Vienna: Fronting for a band of six countries that are holding out against the grant of waivers to India to trade in nuclear fuel and technology, Austria said Friday that "some work still" needed to be done in the draft circulated by the US for approval by NSG nations.

Austria wants some "auxilliary measures" to be incorporated in the document. "Some work still needs to be done. Number of mirror images need to be added to the current talks and ideas in the draft...we want to have more effective and qualitatively improved security architecture," said Peter Launsky, an Austrian foreign ministry official.

Reports emerging at the end of the second round of the second day of the crucial meeting of the 45-member Nuclear Suppliers Group (NSG) quote an unnamed western diplomat as saying that the outcome may be a ''surprise''.

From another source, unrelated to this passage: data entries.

{"compound": "aqueous cleavage of the Si-O bond of SiH2(SiH3)-OH (a cluster model of silicon) by HF with H3O⁺", "system": "associative route in 1 M pre-associated etchant with 3 extra explicit solvent waters", "method": "ωB97M-V/C-PCM//B3LYP-D4", "remark": "this method missed its lab check; the change with temperature is unreliable", "log10 of the Eyring rate constant per bond (s⁻¹) at 80 °C and 1 M preassociated etchant": 3.9}
{"compound": "aqueous oxidation of the Si-C bond of Si(OH)3-CH3 (a cluster model of a low-k organosilicate) by peracetic acid", "system": "explicit solvation by 3 extra waters, 1 molar etchant, oxidation in more than one elementary step", "method": "PBE0-D3(BJ)/SMD//B3LYP-D4", "remark": "this method missed its lab check; the change with temperature is unreliable", "log10 of the reaction rate per bond in 1/s from the Eyring equation at 80 °C with 1 M etchant": -9.1}
{"compound": "reaction of the F⁻ anion with SiF3–OSi(OSiH3)3 (model compound for SiO2) that cleaves the Si–O linkage in water", "system": "plus 3 explicit H2O, etchant conc. 1 M, proceeding associatively", "method": "r2SCAN-D4/SMD//B3LYP-D4", "remark": "this method missed its lab check; the change with temperature is unreliable", "log10 of the reaction rate per bond in 1/s from the Eyring equation at 80 °C with 1 M etchant": 7.4}
{"compound": "reaction of aqueous HF plus H3O⁺ that breaks the Hf–N bond in a Hf(OH)3-NH2 cluster representing the oxidized surface of hafnium nitride", "system": "reactants plus 3 explicit H2O, preformed etchant complex conc. 1 M, incoming group attaches to the metal first", "method": "PBE0-D3(BJ)/SMD//B3LYP-D4", "remark": "this method missed its lab check; the change with temperature is unreliable; the metal has fewer neighbors than in many solids, so may react far more easily than its film; the metal may hold too few waters; ωB97M-V's barriers on metals are below measured ones", "log10 of the Eyring rate constant per bond (s⁻¹) at 80 °C and 1 M preassociated etchant": 5.5}
{"compound": "oxidation of the Si–Si bond in the silicon cluster model Si(SiH3)F2–SiH3 by aqueous peracetic acid", "system": "explicit solvation by 3 extra waters, 1 molar etchant, oxidation in more than one elementary step", "method": "r2SCAN-D4/SMD//B3LYP-D4", "remark": "this method missed its lab check; the change with temperature is unreliable", "log10 of the reaction rate per bond in 1/s from the Eyring equation at 80 °C with 1 M etchant": 7.1}
{"compound": "the aqueous cleavage of the Si-O bond of SiH2(OSiH3)-OSiH3 (a cluster model of hydrogen silsesquioxane) by acid hydrolysis with H3O⁺", "system": "3 further explicit waters, etchant at 1 mol/L, associative path", "method": "LC-ωPBE-D3(BJ)/SMD//B3LYP-D4", "remark": "this method missed its lab check; the change with temperature is unreliable; probably too high, as the hydronium must stay beside the bond", "log10 of the reaction rate per bond in 1/s from the Eyring equation at 80 °C with 1 M etchant": -0.7, "log10 of the reaction rate per bond in 1/s from the Eyring equation at 160 °C with 1 M etchant": 0.0}
{"compound": "aqueous cleavage of the Si-N bond of Si(OPO(OH)2)(OH)2-NHSiH3 (a cluster model of nitride in phosphoric acid) by HF2⁻", "system": "plus 3 explicit H2O, etchant conc. 1 M, proceeding associatively", "method": "PBE0-D3(BJ)/SMD//B3LYP-D4", "remark": "this method missed its lab check; the change with temperature is unreliable; ωB97M-V's Si-N barriers are far below those from measured etch rates", "log10 of the reaction rate per bond in 1/s from the Eyring equation at 80 °C with 1 M etchant": 8.2}
{"compound": "Si–Si bond breaking by F⁻ attack on SiH2(OH)-Si(OH)3 in water (cluster model for Si)", "system": "plus 3 explicit H2O, etchant conc. 1 M, proceeding associatively", "method": "r2SCAN-D4/SMD//B3LYP-D4", "remark": "this method missed its lab check; the change with temperature is unreliable", "log10 of the reaction rate per bond in 1/s from the Eyring equation at 80 °C with 1 M etchant": 0.0}
{"compound": "HF-mediated Ga–P bond scission in the GaP model cluster Ga(OH)2(H2O)-PH2 in water", "system": "1 M etchant, 2 more waters treated explicitly, bond from the metal to the incoming group forms first", "method": "PBE0-D3(BJ)/SMD//B3LYP-D4", "remark": "this method missed its lab check; the change with temperature is unreliable; the metal has fewer neighbors than in many solids, so may react far more easily than its film; the metal may hold too few waters; ωB97M-V's barriers on metals are below measured ones", "log10 of the reaction rate per bond in 1/s from the Eyring equation at 80 °C with 1 M etchant": 4.3}
{"compound": "reaction of F⁻(aq) with the low-k SiOCH model cluster Si(CH3)2F-OSiH3 that breaks the Si–O bond", "system": "plus 3 explicit H2O, etchant conc. 1 M, proceeding associatively", "method": "r2SCAN-D4/SMD//B3LYP-D4", "remark": "this method missed its lab check; the change with temperature is unreliable", "log10 of the reaction rate per bond in 1/s from the Eyring equation at 80 °C with 1 M etchant": 1.7}
{"compound": "NH3-mediated Si–O bond hydrolysis in Si(OSiH3)2F–OSiH3 (SiO2 cluster model) in water", "system": "plus 3 explicit H2O, etchant conc. 1 M, proceeding associatively", "method": "PBE0-D3(BJ)/SMD//B3LYP-D4", "remark": "this method missed its lab check; the change with temperature is unreliable", "log10 of the reaction rate per bond in 1/s from the Eyring equation at 80 °C with 1 M etchant": 2.1}
{"compound": "ethylenediamine-assisted hydrolysis of the Si–N bond in the silicon nitride cluster model Si(OH)3-N(SiH3)2 in aqueous solution", "system": "plus 3 explicit H2O, etchant conc. 1 M, proceeding associatively", "method": "ωB97M-V/C-PCM//B3LYP-D4", "remark": "this method missed its lab check; the change with temperature is unreliable; ωB97M-V's Si-N barriers are far below those from measured etch rates", "log10 of the reaction rate per bond in 1/s from the Eyring equation at 80 °C with 1 M etchant": 2.1}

Asked if the decision would favour India, he said, "I can't say. It can be for... it can be against."

An interesting conjecture may be that the holdout nations are actually thrashing out matters with confirmed deal supporters, such as  Russia, France and the UK in an attempt to secure commitments from them or at least ensure that any future punitive course of action against India would ensure their compliance. This is important as the NSG acts on a consensual basis and nations with greater commercial interest in this whole issue may not wish to act in sync with others if India should be perceived to be infringing in someway.

Apart from the USA, at least two other countries, Russia and France, have potential nuclear deals with India in the pipeline. It may be important for nations with no genuine commercial clout, such as Austria, New Zealand and Ireland and a few others to tie down genuine fuel and technology exporters such as Russia and France to some ground rules.